HipLatina is partnering with Voto Latino during Hispanic Heritage Month this fall election season to promote civic action by everyday people across the country. Unfortunately the U.S. is still fairly behind many other countries when it comes having a female presence in government and politics, and of the women we do have in office, Latinas make up a small percentage. But there are some, and they deserve to be seen. The five Latinas featured here are actively seeking political change by working in government, either as judges or state representatives. We applaud their efforts, and hope their example inspires a ripple effect of positive change this November.
Vanessa Ruiz: Senior Judge to The District of Columbia Court of Appeals
Judge Ruiz took office as a Senior Judge to the highest court in The District of Columbia Court of Appeals after serving as an associate judge appointed by President Bill Clinton from 1994-2011. A Puerto Rican native, she attained her BA in Philosophy at Wellesley College before receiving her law degree from Georgetown.
Judge Ruiz is the first and only Latina to serve on DC’s highest court as well as the longest serving woman on the court, and has served as a member of the National Association of women judges. Her most famous case was one she brought before the Supreme Court (the first woman to do so) Havens v. Coleman, a case that challenged the unfair housing practices and violations of the Fair Housing Act of 1968. Throughout her career Judge Ruiz has striven in many ways to create a community of strong female judges and lawmakers, demonstrated by her service developing Hispanic law students, and clerks.
Cecilia Maria Altonaga: Judge of The United States District Court for the Southern District of Florida
Judge Altonaga is the first Cuban-American woman to be appointed to a Federal Court in the United States. She received her law degree from Yale and was appointed to her office by President George W. Bush in 2003. She is popular in her state of Florida and is notable for cultivating law interns from the Florida International University College of Law.
One of her most significant rulings came against the United States’ Sugar corporation. In 2007, Judge Altonaga ruled that flushing its untreated wastewater into Lake Okeechobee (or Florida’s Inland Sea) violated the Clean Air and Water Act.
Lucille Roybal-Allard – Member of the House of Representatives from California’s 40th District
Congresswoman Roybal-Allard was the first Mexican-American woman elected to Congress in 1992. She’s known for her staunch support of immigration reform, labor unions, and the rights of women and children.

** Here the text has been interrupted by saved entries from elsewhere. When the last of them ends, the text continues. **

Relaxed structures: TaNb3B4

A uniaxial stress strained TaNb3B4 along [110]. Positive strain is tensile. The atoms and the rest of the lattice relaxed, so that the only stress is the imposed one.

TaNb3B4 (Pm-3m), relaxed in SG4 (VASP):
{"group": "Pm-3m", "cell": {"a": 4.569}, "sites": [["B", "1a", 0, 0, 0], ["B", "3c", 0, 0.5, 0.5], ["Nb", "3d", 0, 0, 0.5], ["Ta", "1b", 0.5, 0.5, 0.5]]}

TaNb3B4 (Pm-3m), relaxed in r2SCAN+D3(BJ) (our DFT code):
{"group": "Pm-3m", "cell": {"a": 4.583}, "sites": [["B", "1a", 0, 0, 0], ["B", "3c", 0, 0.5, 0.5], ["Nb", "3d", 0, 0, 0.5], ["Ta", "1b", 0.5, 0.5, 0.5]]}

TaNb3B4 (Pm-3m), -1.6% uniaxial strain along [110], relaxed in r2SCAN (our DFT code):
{"group": "Cmmm", "cell": {"a": 6.404, "b": 6.552, "c": 4.611}, "sites": [["B", "2a", 0, 0, 0], ["B", "2b", 0, 0.5, 0], ["B", "4f", 0.25, 0.25, 0.5], ["Nb", "2c", 0, 0.5, 0.5], ["Nb", "4e", 0.25, 0.25, 0], ["Ta", "2d", 0, 0, 0.5]]}

TaNb3B4 (Pm-3m), -1.6% uniaxial strain along [110], relaxed in PBEsol (our DFT code):
{"group": "Cmmm", "cell": {"a": 6.362, "b": 6.513, "c": 4.578}, "sites": [["B", "2a", 0, 0, 0], ["B", "2b", 0, 0.5, 0], ["B", "4f", 0.25, 0.25, 0.5], ["Nb", "2c", 0, 0.5, 0.5], ["Nb", "4e", 0.25, 0.25, 0], ["Ta", "2d", 0, 0, 0.5]]}

TaNb3B4 (Pm-3m), -1.6% uniaxial strain along [110], relaxed in SG4 (VASP):
{"group": "Cmmm", "cell": {"a": 6.358, "b": 6.509, "c": 4.575}, "sites": [["B", "2a", 0, 0, 0], ["B", "2b", 0, 0.5, 0], ["B", "4f", 0.25, 0.25, 0.5], ["Nb", "2c", 0, 0.5, 0.5], ["Nb", "4e", 0.25, 0.25, 0], ["Ta", "2d", 0, 0, 0.5]]}

TaNb3B4 (Pm-3m), -1.6% uniaxial strain along [110], relaxed in r2SCAN+D3(BJ) (our DFT code):
{"group": "Cmmm", "cell": {"a": 6.378, "b": 6.526, "c": 4.591}, "sites": [["B", "2a", 0, 0, 0], ["B", "2b", 0, 0.5, 0], ["B", "4f", 0.25, 0.25, 0.5], ["Nb", "2c", 0, 0.5, 0.5], ["Nb", "4e", 0.25, 0.25, 0], ["Ta", "2d", 0, 0, 0.5]]}

TaNb3B4 (Pm-3m), -1.6% uniaxial strain along [110], relaxed in HSE06 (our DFT code):
{"group": "Cmmm", "cell": {"a": 6.38, "b": 6.528, "c": 4.591}, "sites": [["B", "2a", 0, 0, 0], ["B", "2b", 0, 0.5, 0], ["B", "4f", 0.25, 0.25, 0.5], ["Nb", "2c", 0, 0.5, 0.5], ["Nb", "4e", 0.25, 0.25, 0], ["Ta", "2d", 0, 0, 0.5]]}

TaNb3B4 (Pm-3m), -0.8% uniaxial strain along [110], relaxed in r2SCAN (our DFT code):
{"group": "Cmmm", "cell": {"a": 6.456, "b": 6.53, "c": 4.607}, "sites": [["B", "2a", 0, 0, 0], ["B", "2b", 0, 0.5, 0], ["B", "4f", 0.25, 0.25, 0.5], ["Nb", "2c", 0, 0.5, 0.5], ["Nb", "4e", 0.25, 0.25, 0], ["Ta", "2d", 0, 0, 0.5]]}

TaNb3B4 (Pm-3m), -0.8% uniaxial strain along [110], relaxed in PBEsol (our DFT code):
{"group": "Cmmm", "cell": {"a": 6.414, "b": 6.489, "c": 4.575}, "sites": [["B", "2a", 0, 0, 0], ["B", "2b", 0, 0.5, 0], ["B", "4f", 0.25, 0.25, 0.5], ["Nb", "2c", 0, 0.5, 0.5], ["Nb", "4e", 0.25, 0.25, 0], ["Ta", "2d", 0, 0, 0.5]]}

TaNb3B4 (Pm-3m), -0.8% uniaxial strain along [110], relaxed in SG4 (VASP):
{"group": "Cmmm", "cell": {"a": 6.41, "b": 6.485, "c": 4.572}, "sites": [["B", "2a", 0, 0, 0], ["B", "2b", 0, 0.5, 0], ["B", "4f", 0.25, 0.25, 0.5], ["Nb", "2c", 0, 0.5, 0.5], ["Nb", "4e", 0.25, 0.25, 0], ["Ta", "2d", 0, 0, 0.5]]}

TaNb3B4 (Pm-3m), -0.8% uniaxial strain along [110], relaxed in r2SCAN+D3(BJ) (our DFT code):
{"group": "Cmmm", "cell": {"a": 6.43, "b": 6.504, "c": 4.587}, "sites": [["B", "2a", 0, 0, 0], ["B", "2b", 0, 0.5, 0], ["B", "4f", 0.25, 0.25, 0.5], ["Nb", "2c", 0, 0.5, 0.5], ["Nb", "4e", 0.25, 0.25, 0], ["Ta", "2d", 0, 0, 0.5]]}

TaNb3B4 (Pm-3m), -0.8% uniaxial strain along [110], relaxed in HSE06 (our DFT code):
{"group": "Cmmm", "cell": {"a": 6.432, "b": 6.505, "c": 4.588}, "sites": [["B", "2a", 0, 0, 0], ["B", "2b", 0, 0.5, 0], ["B", "4f", 0.25, 0.25, 0.5], ["Nb", "2c", 0, 0.5, 0.5], ["Nb", "4e", 0.25, 0.25, 0], ["Ta", "2d", 0, 0, 0.5]]}

TaNb3B4 (Pm-3m), +0.8% uniaxial strain along [110], relaxed in r2SCAN (our DFT code):
{"group": "Cmmm", "cell": {"a": 6.488, "b": 6.561, "c": 4.599}, "sites": [["B", "2a", 0, 0, 0], ["B", "2b", 0, 0.5, 0], ["B", "4f", 0.25, 0.25, 0.5], ["Nb", "2c", 0, 0.5, 0.5], ["Nb", "4e", 0.25, 0.25, 0], ["Ta", "2d", 0, 0, 0.5]]}

TaNb3B4 (Pm-3m), +0.8% uniaxial strain along [110], relaxed in PBEsol (our DFT code):
{"group": "Cmmm", "cell": {"a": 6.444, "b": 6.517, "c": 4.569}, "sites": [["B", "2a", 0, 0, 0], ["B", "2b", 0, 0.5, 0], ["B", "4f", 0.25, 0.25, 0.5], ["Nb", "2c", 0, 0.5, 0.5], ["Nb", "4e", 0.25, 0.25, 0], ["Ta", "2d", 0, 0, 0.5]]}

TaNb3B4 (Pm-3m), +0.8% uniaxial strain along [110], relaxed in SG4 (VASP):
{"group": "Cmmm", "cell": {"a": 6.439, "b": 6.513, "c": 4.566}, "sites": [["B", "2a", 0, 0, 0], ["B", "2b", 0, 0.5, 0], ["B", "4f", 0.25, 0.25, 0.5], ["Nb", "2c", 0, 0.5, 0.5], ["Nb", "4e", 0.25, 0.25, 0], ["Ta", "2d", 0, 0, 0.5]]}

TaNb3B4 (Pm-3m), +0.8% uniaxial strain along [110], relaxed in r2SCAN+D3(BJ) (our DFT code):
{"group": "Cmmm", "cell": {"a": 6.461, "b": 6.534, "c": 4.58}, "sites": [["B", "2a", 0, 0, 0], ["B", "2b", 0, 0.5, 0], ["B", "4f", 0.25, 0.25, 0.5], ["Nb", "2c", 0, 0.5, 0.5], ["Nb", "4e", 0.25, 0.25, 0], ["Ta", "2d", 0, 0, 0.5]]}

TaNb3B4 (Pm-3m), +0.8% uniaxial strain along [110], relaxed in HSE06 (our DFT code):
{"group": "Cmmm", "cell": {"a": 6.463, "b": 6.535, "c": 4.58}, "sites": [["B", "2a", 0, 0, 0], ["B", "2b", 0, 0.5, 0], ["B", "4f", 0.25, 0.25, 0.5], ["Nb", "2c", 0, 0.5, 0.5], ["Nb", "4e", 0.25, 0.25, 0], ["Ta", "2d", 0, 0, 0.5]]}

TaNb3B4 (Pm-3m), +1.6% uniaxial strain along [110], relaxed in r2SCAN (our DFT code):
{"group": "Cmmm", "cell": {"a": 6.467, "b": 6.613, "c": 4.595}, "sites": [["B", "2a", 0, 0, 0], ["B", "2b", 0, 0.5, 0], ["B", "4f", 0.25, 0.25, 0.5], ["Nb", "2c", 0, 0.5, 0.5], ["Nb", "4e", 0.25, 0.25, 0], ["Ta", "2d", 0, 0, 0.5]]}

TaNb3B4 (Pm-3m), +1.6% uniaxial strain along [110], relaxed in PBEsol (our DFT code):
{"group": "Cmmm", "cell": {"a": 6.422, "b": 6.569, "c": 4.566}, "sites": [["B", "2a", 0, 0, 0], ["B", "2b", 0, 0.5, 0], ["B", "4f", 0.25, 0.25, 0.5], ["Nb", "2c", 0, 0.5, 0.5], ["Nb", "4e", 0.25, 0.25, 0], ["Ta", "2d", 0, 0, 0.5]]}

TaNb3B4 (Pm-3m), +1.6% uniaxial strain along [110], relaxed in SG4 (VASP):
{"group": "Cmmm", "cell": {"a": 6.417, "b": 6.565, "c": 4.563}, "sites": [["B", "2a", 0, 0, 0], ["B", "2b", 0, 0.5, 0], ["B", "4f", 0.25, 0.25, 0.5], ["Nb", "2c", 0, 0.5, 0.5], ["Nb", "4e", 0.25, 0.25, 0], ["Ta", "2d", 0, 0, 0.5]]}

TaNb3B4 (Pm-3m), +1.6% uniaxial strain along [110], relaxed in r2SCAN+D3(BJ) (our DFT code):
{"group": "Cmmm", "cell": {"a": 6.44, "b": 6.586, "c": 4.576}, "sites": [["B", "2a", 0, 0, 0], ["B", "2b", 0, 0.5, 0], ["B", "4f", 0.25, 0.25, 0.5], ["Nb", "2c", 0, 0.5, 0.5], ["Nb", "4e", 0.25, 0.25, 0], ["Ta", "2d", 0, 0, 0.5]]}

TaNb3B4 (Pm-3m), +1.6% uniaxial strain along [110], relaxed in HSE06 (our DFT code):
{"group": "Cmmm", "cell": {"a": 6.442, "b": 6.587, "c": 4.576}, "sites": [["B", "2a", 0, 0, 0], ["B", "2b", 0, 0.5, 0], ["B", "4f", 0.25, 0.25, 0.5], ["Nb", "2c", 0, 0.5, 0.5], ["Nb", "4e", 0.25, 0.25, 0], ["Ta", "2d", 0, 0, 0.5]]}

TaNb3B4 (Pm-3m), +1.6% uniaxial strain along [110], other dimensions held, relaxed in r2SCAN (our DFT code):
{"group": "Cmmm", "cell": {"a": 6.509, "b": 6.613, "c": 4.602}, "sites": [["B", "2a", 0, 0, 0], ["B", "2b", 0, 0.5, 0], ["B", "4f", 0.25, 0.25, 0.5], ["Nb", "2c", 0, 0.5, 0.5], ["Nb", "4e", 0.25, 0.25, 0], ["Ta", "2d", 0, 0, 0.5]]}

TaNb3B4 (Pm-3m), +1.6% uniaxial strain along [110], other dimensions held, relaxed in PBEsol (our DFT code):
{"group": "Cmmm", "cell": {"a": 6.466, "b": 6.569, "c": 4.572}, "sites": [["B", "2a", 0, 0, 0], ["B", "2b", 0, 0.5, 0], ["B", "4f", 0.25, 0.25, 0.5], ["Nb", "2c", 0, 0.5, 0.5], ["Nb", "4e", 0.25, 0.25, 0], ["Ta", "2d", 0, 0, 0.5]]}

TaNb3B4 (Pm-3m), +1.6% uniaxial strain along [110], other dimensions held, relaxed in SG4 (VASP):
{"group": "Cmmm", "cell": {"a": 6.462, "b": 6.565, "c": 4.569}, "sites": [["B", "2a", 0, 0, 0], ["B", "2b", 0, 0.5, 0], ["B", "4f", 0.25, 0.25, 0.5], ["Nb", "2c", 0, 0.5, 0.5], ["Nb", "4e", 0.25, 0.25, 0], ["Ta", "2d", 0, 0, 0.5]]}

TaNb3B4 (Pm-3m), +1.6% uniaxial strain along [110], other dimensions held, relaxed in r2SCAN+D3(BJ) (our DFT code):
{"group": "Cmmm", "cell": {"a": 6.482, "b": 6.586, "c": 4.583}, "sites": [["B", "2a", 0, 0, 0], ["B", "2b", 0, 0.5, 0], ["B", "4f", 0.25, 0.25, 0.5], ["Nb", "2c", 0, 0.5, 0.5], ["Nb", "4e", 0.25, 0.25, 0], ["Ta", "2d", 0, 0, 0.5]]}

TaNb3B4 (Pm-3m), +1.6% uniaxial strain along [110], other dimensions held, relaxed in HSE06 (our DFT code):
{"group": "Cmmm", "cell": {"a": 6.483, "b": 6.587, "c": 4.584}, "sites": [["B", "2a", 0, 0, 0], ["B", "2b", 0, 0.5, 0], ["B", "4f", 0.25, 0.25, 0.5], ["Nb", "2c", 0, 0.5, 0.5], ["Nb", "4e", 0.25, 0.25, 0], ["Ta", "2d", 0, 0, 0.5]]}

Some of her most notable acts include co-authoring The DREAM Act (a bill that would allow undocumented students to become citizens), and she spearheaded the introduction of The Health Equity and Accountability Act, a bill focused on removing the disparity in health among different populations in the United States (so for example, among races, genders, age groups, etc.) She also participated in the 2012 NOH8 Campaign.
Nydia Velázquez: Member of the House of Representatives from New York’s 7th District
Continuing the tradition of firsts (which is quite telling about the progression of representation the United States because the 90s certainly does not represent the distant past) Congressman Velázquez was the first Puerto-Rican woman to be elected to Congress in 1992. After getting her Master’s from NYU in scholarship in the 80s, she went on to be a strong representative for the Latino community in the United States by creating the Latino empowerment program “Atrevete” (Dare to Go for it!), which was one of the most successful programs in US history.

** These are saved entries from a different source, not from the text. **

Relaxed point defects in CuGaSeS (Cc)

Each is one defect in a periodic cell, named by the atoms that it adds and removes. Nearby atoms may have rearranged, and its site needn't be the most stable one. Unless it was free, the lattice is the bulk crystal's, which may come from another functional.

S in place of one Ga atom (Cu12Ga11S13Se12, charge +1), loosely relaxed in r2SCAN:
48
Lattice="-3.8193 -7.7266 5.3998 3.8193 -7.7266 -5.3998 7.7683 -3.8633 5.3891" pbc="T T T"
Se 3.916 -8.618 -4.031
Ga 5.928 -8.646 -2.695
S 2.044 -4.804 -2.434
Se 5.861 -10.655 -1.376
S 2.042 -10.617 -1.369
Se 1.972 -6.851 -1.302
Ga 0.177 -10.707 -0.005
Ga 7.859 -10.686 -0.013
Cu 3.868 -10.508 -0.036
Ga 4.053 -6.79 0.037
Ga 0.084 -2.9 0.05
S 0.278 -12.603 1.238
Se 3.983 -12.516 1.344
S 7.828 -12.55 1.345
Se 0.097 -8.696 1.343
S 3.957 -8.69 1.339
Se 7.737 -8.668 1.308
S 0.112 -4.811 1.338
Se 3.955 -4.785 1.344
Cu 5.808 -8.837 2.643
Cu 5.821 -16.537 2.702
Cu 1.971 -12.673 2.665
Cu 9.667 -12.673 2.66
Ga 5.965 -12.522 2.713
Cu -1.905 -8.798 2.704
Ga 2.09 -8.646 2.714
Cu 1.941 -4.953 2.672
Ga -1.762 -4.772 2.683
Ga 5.956 -4.786 2.709
Se 2.032 -10.655 4.045
Se -1.794 -6.782 4.023
S 2.065 -6.761 4.044
Se 5.894 -6.799 4.032
S 2.079 -14.492 4.062
Se 5.921 -14.523 4.055
S 5.904 -10.636 4.055
S -1.824 -10.479 4.177
Cu 7.787 -18.234 5.335
Cu 3.912 -14.396 5.415
Ga 4.03 -10.661 5.408
Cu 0.026 -10.451 5.406
Cu 7.738 -10.542 5.403
Ga 0.201 -6.786 5.4
Cu 3.896 -6.645 5.382
Se 3.994 -8.659 6.743
S 4.005 -12.537 6.755
S 0.169 -8.647 6.771
S 2.099 -10.637 9.448

Se in place of one Cu atom (Cu11Ga12S12Se13, charge +1), loosely relaxed in r2SCAN:
48
Lattice="-3.8193 -7.7266 5.3998 3.8193 -7.7266 -5.3998 7.7683 -3.8633 5.3891" pbc="T T T"
Se 3.935 -8.776 -4.057
Ga 5.875 -8.725 -2.689
Ga 2.026 -4.819 -2.619
Se 2.01 -6.86 -1.387
Se 5.833 -10.708 -1.335
S 2.041 -10.62 -1.322
S 5.883 -6.848 -1.324
S 2.003 -2.948 -1.308
Ga 7.826 -10.74 0.002
Ga 0.15 -10.521 -0.022
Cu 3.855 -10.51 0.011
Ga 3.994 -6.863 -0.007
Ga 0.127 -3.004 0.051
Se 7.876 -8.712 1.316
Se 3.93 -4.871 1.317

Congressman Velázquez fights for equal rights, is the top Democrat on the House Small Business Committee, and is an advocate for small business and entrepreneurship. She was named Hispanic Business Magazine’s first “Woman of the Year,” for her voice in supporting the priorities of small businesses.
Hilda Solis: Member of the Los Angeles County Board of Supervisors
With an illustrious political career, serving four terms in the House of Representatives representing the 31st and 32nd districts of California, and serving as the U.S. Secretary of Labor under President Barack Obama—Solis might have the most impressive political career on this list. While in Congress, her priorities included creating legislation that would protect the environment, and she authored the Green Jobs Act which sought to fund “green jobs” for veterans and displaced workers.
When she became the Secretary of Labor, she enacted ninety new rules and regulations to protect and give more power to union and union workers, and while she resigned before Obama’s second term after facing some criticism that she had been involved in tampering with statistics coming from the Bureau of Labor Statistics to supposedly make Obama Administration look better in the face of the election, she’d been praised by President Obama for all the work she had accomplished.
She assumed office in her non-partisan seat on the Los Angeles County Board of Supervisors in 2014, and is sure to continue her political efficacy working closer to her roots.
This is just a snapshot of what women, specifically what Latina women, can accomplish in this country. Let’s educate ourselves on how we can seek further representation of both women and Latinas in our government. Oh yeah, and don’t forget to vote!